List every size range in microns that the passage on the surface morphology of LLF gives, and state what each one measures.

= Passage =
:::
3.1.3. SEM and EDS Analysis

The surface morphology of LLF is shown in Figure 2, and textural data are presented in the Supplementary Material (see S3.2), showing that the BET area (0.07 m² g⁻¹) and pore volume (0.0015 cm³ g⁻¹) are quite low. Such poor textural properties are in line with the results of previous works with other biomasses [45,46,47].

The initial fiber appears in Figure 2 as a material presenting a quite heterogeneous surface habitus, with many irregularities possibly due to biomass micro fragments and some fine longitudinal fractures, both situations probably resulting from mechanical grinding (Figure 2a,b). A limited number of holes with diameters of 1 to 3 microns and large cavities is also observed. In some places, neighbor cavities show sequential location and parallel organization along the fiber length; these cavities have mouth diameters in the range of 5 to 50 microns, and depths with similar sizes (Figure 2c). These results agree with the work of Lins et al. [48]. Along the LLF length, subsurface organization is also suggested. Then, LLF presents itself as a highly macro-porous material. After sorption of an emulsion with 20 mg L⁻¹ crude oil in saline water, the general habitus is not changed (See Figure 2d) except for the fact that some highly faceted irregularities are observed (Figure 2e,f) with lateral sizes ranging from 2 to 8 microns. EDS results are summarized in

Table 1. EDS results for samples of LLF before and after oil sorption. The original EDS graphs and maps are presented in the Supplementary Material (see S3.3).

Elements	Content (wt%)
:::
= Given data =
Simulation summary

Crystal & Symmetry & Functional & Remark & Result \\
\hline
InB$_2$P$_2$As & P3m1 & PBEsol & - & elastic constant C$_{33}$ 242.1 GPa; elastic constant C$_{44}$ 27.53 GPa; Poisson's ratio (Hill) 0.308; H$_V$ (empirical estimate) 6.299 GPa; isotropic aggregate V$_P$ 5.665 km/s; polycrystalline transverse sound velocity 2.981 km/s \\
L12 scandium trialuminide & - & PBEsol & without LO-TO splitting & maximum zone-center phonon frequency (no LO-TO splitting) 338 cm-1 \\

First-principles data

Within HSE06 ΔSCF on r²SCAN geometries, amorphous InGaZnO₄ with a low mass density of 4.75 g cm⁻³ (quenched, defect-free, sample ID 8) (remark: such values missed their lab check; a learned potential made the glass) is found to have a change in mean BE(O 1s) − mean BE(In 3d) vs. crystalline In₂O₃ of 0.00 eV, a shift in the mean binding-energy separation (O 1s minus Ga 2p) with respect to crystalline β-Ga₂O₃ of -0.35 eV and a change in mean BE(O 1s) − mean BE(Zn 2p) vs. crystalline ZnO of -0.46 eV.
Crystal; Symmetry; Case; Method; Remark; Result
C5Mo2Si3; Cm, #8; -; GAM; -; mean density of states in a window of roughly ±0.4 eV centred on EF 0.314 states/eV per atom
InGaAl5P7; R3m; neutral P-on-Al antisite (site 3 of 5), 42-atom cell, from the pure elements; GGA-PBEsol; -; formation enthalpy 2.8 eV
N3WY; R3c, #161; V_Y⁰ center, cell size N_atoms = 40; r2SCAN meta-GGA; -; "total magnetization of the cell 3 μ_B; largest on-site spin moment 0.418 μ_B"
HfO6SiSn2; R3, #146; Sn_i⁰ center, cell size N_atoms = 40; HSE06 hybrid DFT; -; "calculated largest eigenvalue gap in the neighborhood of the Fermi level 1.298 eV; calculated E_gap (HOMO-LUMO) 0.513 eV; largest on-site spin moment 0.222 μ_B"
HgBi2; P-3m1; (10-11) surface, 9.4 Å film; HSE06 hybrid DFT; -; E_vac − EF 4.0 eV
InLaSe3Zn; P21/m, #11; -; MACE-MPA-0 (machine-learned potential); -; Debye temperature (elastic) 179.8 K
C2Hf4Si; P21/m, #11; -; r2SCAN meta-GGA; -; mean density of states in a window of roughly ±0.4 eV centred on EF 0.365 states/eV per atom
AsBa2Pt6Si (11-20); R-3m, #166; 10.0 Å thick film; GGA-PBEsol; -; specific surface energy 1.0 J/m2
AgAl3Co; P3m1, #156; -; r2SCAN meta-GGA; -; mean density of states in a window of roughly ±0.4 eV centred on EF 0.296 states/eV per atom
Ni3Se4Te2 (110); C2/m, #12; 7.2 Å thick film; HSE06 hybrid DFT; doubtful: it includes the strain energy of another functional's geometry; specific surface energy 0.7 J/m2
AgGeInO4 (100); I-4, #82; 8.1 Å thick film; HSE06 hybrid DFT; -; calculated minimum direct band gap 2.403 eV
Al2As5BGa2; Cm, #8; -; DFT-LDA; -; "calculated largest eigenvalue gap in the neighborhood of the Fermi level 0.770 eV; calculated E_gap (HOMO-LUMO) 0.770 eV"
YPtPdIn; -; (110) film, about 12 Å thick, with Al for the outermost In; GGA-PBEsol; doubtful; mean density of states in a window of roughly ±0.2 eV centred on EF 0.589 states/eV per atom
Ga2Al2P3As; P3m1; (11-20) surface, 5.8 Å film; DFT-LDA; -; IP 5.8 eV
NiRu3Sc2; R-3m, #166; Zr_Sc center, 1 of 8 replaced; r2SCAN+rVV10; -; substitutional energy 0.1 eV
RhSnZn (110); F-43m, #216; 8.6 Å thick film; r2SCAN meta-GGA; -; specific surface energy 1.1 J/m2
Sc2NiAl; P4/mmm; (110) surface, 9.1 Å film; SevenNet-0 (machine-learned potential); -; specific surface energy 1.2 J/m2
perovskite HfS3Sr; -; K_Sr center, 1 of 8 replaced; SCAN+rVV10; doubtful: it includes the strain energy of another functional's geometry; substitutional energy 3.7 eV
As2CaCu2Sr; P-3m1, #164; Te_As center, 1 of 8 replaced; SevenNet-0 (machine-learned potential); -; substitutional energy -0.2 eV
GaInTe3 (010); Cc, #9; 6.4 Å thick film; HSE06 hybrid DFT; -; calculated minimum direct band gap 1.416 eV
Ba2Zn4In3Sn; P-4m2; Li substituting for Zn (site 2 of 3), 1 in 16; r2SCAN meta-GGA; -; "a 4.734 Å; unit cell dimension c 11.45 Å; average distance from the dopant site to its 4 nearest neighbors 2.829 Å; lattice volume change on a per-atom basis 0.553 %"
HfTi3Al2C2; P3m1; Zr substituting for Ti (site 3 of 3), 1 in 12; HSE06 hybrid DFT; -; mean density of states in a window of roughly ±0.4 eV centred on EF 0.262 states/eV per atom
CrPd9Ta2; P4/mmm, #123; V_Pd⁰ center (site 2 of 4), 24 atoms per supercell, pure elements as reference; PET-OMat-S (machine-learned potential); -; formation enthalpy 2.4 eV
HfMgPtZn (110); F-43m, #216; 4.5 Å thick film; GGA-PBEsol; -; mean density of states in a window of roughly ±0.2 eV centred on EF 0.801 states/eV per atom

crystal & space group & system & method & remark & VBM depth below vacuum [eV] \\
\hline
ZrGeTe4 & Cmc2_1 & (110) slab, 7.7 Å film & HSE06@PBE & - & 5.08 \\
NbAlN2 & P-3m1 & (11-20) slab, 5.8 Å film & r²SCAN & - & 3.53 \\
Mg2ZnO3 & Immm & (010) slab, 8.6 Å film & WC & - & 5.02 \\
ordered Ga0.5Al0.5As & R3m & (11-20) slab, 8.0 Å film & PBEsol & - & 5.18 \\
HfTiO4 & Pmn21 & (100) surface, 3.9 Å film & HSE06 & - & 8.68 \\
SnGe2N4 & P2_1/m & (010) slab, 4.8 Å film & PBE+D3 & - & 6.02 \\
In2AlAs3 & I-4m2 & (100) slab, 8.5 Å film & PBE0@PBE & - & 5.72 \\
ordered BiSbSe0.5S0.5Te2 & - & freestanding sheet & AM05 & doubtful & 5.80 \\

With HSEsol, we obtain for MgCdSTe (space group P3m1, trigonal) a calculated Eg^dir of 1.468 eV.

Calculations on YSc2InN4 (space group Cmmm, orthorhombic) (biaxially strained by +1% in the (001) plane) with HSE06 yield a calculated Eg^dir of 1.866 eV, an E_strained − E_unstrained of 3.033 meV atom⁻¹ and a mean biaxial stress (tension positive) of 4.112 GPa.

Calculations on AlBN2 (space group Pmn2_1, orthorhombic) (biaxially strained by -1% in the (001) plane) with HSE06 yield a calculated Eg^dir of 6.215 eV.

When MgGeN2 (Pna21) is measured, the band gap is 4.28 eV (film, optical transmittance). With DD-RSH-CAM, we obtain for orthorhombic MgGeN2 (space group Pna21) a calculated Eg^dir of 4.886 eV.

Calculations on strontium nitride fluoride (space group R-3m, rhombohedral) (with the lattice vectors of Ba2NF) with DD-r2SCANH yield a calculated Eg^dir of 2.708 eV.

Calculations on AlAsS4 (space group I-4) with r2SCAN yield a calculated Eg^dir of 2.247 eV.

With HISS, we obtain for Ba3B2Ti3O12 (space group P-62m, hexagonal) (+1.6% biaxial strain parallel to (0001), zero out-of-plane strain) a calculated Eg^dir of 4.848 eV.

With r2SCAN, we obtain for Hf2N2S (space group Immm, orthorhombic) (uniaxial strain ∥ [010]: -3.6%) a calculated Eg^dir of 2.633 eV.

Calculations on Ge5SSe2Te2 (space group I4mm, tetragonal) with PBEsol (remark: doubtful: the gap is so narrow that the bands may be crossed or inverted) yield a calculated Eg^dir of 0.372 eV.

Calculations on Cd4Hg2S3TeSe2 (space group Cm) (-3.6% biaxial strain in the (001) plane) with HISS yield a calculated Eg^dir of 0.879 eV, an E_strained − E_unstrained of 21.75 meV atom⁻¹ and a mean biaxial stress (tension positive) of -3.548 GPa.

Calculations on mercury difluoride (space group Fm-3m, cubic) with optB88-vdW yield a calculated Eg^dir of 1.252 eV.

With PBEsol, we obtain for Sn4S2SeTe (space group P4mm) (on the lattice of Pb4S2SeTe) a calculated Eg^dir of 0.281 eV.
:::
= Solution =
- 1 to 3 microns: diameters of the holes
- 5 to 50 microns: mouth diameters of the cavities
- 2 to 8 microns: lateral sizes of the highly faceted irregularities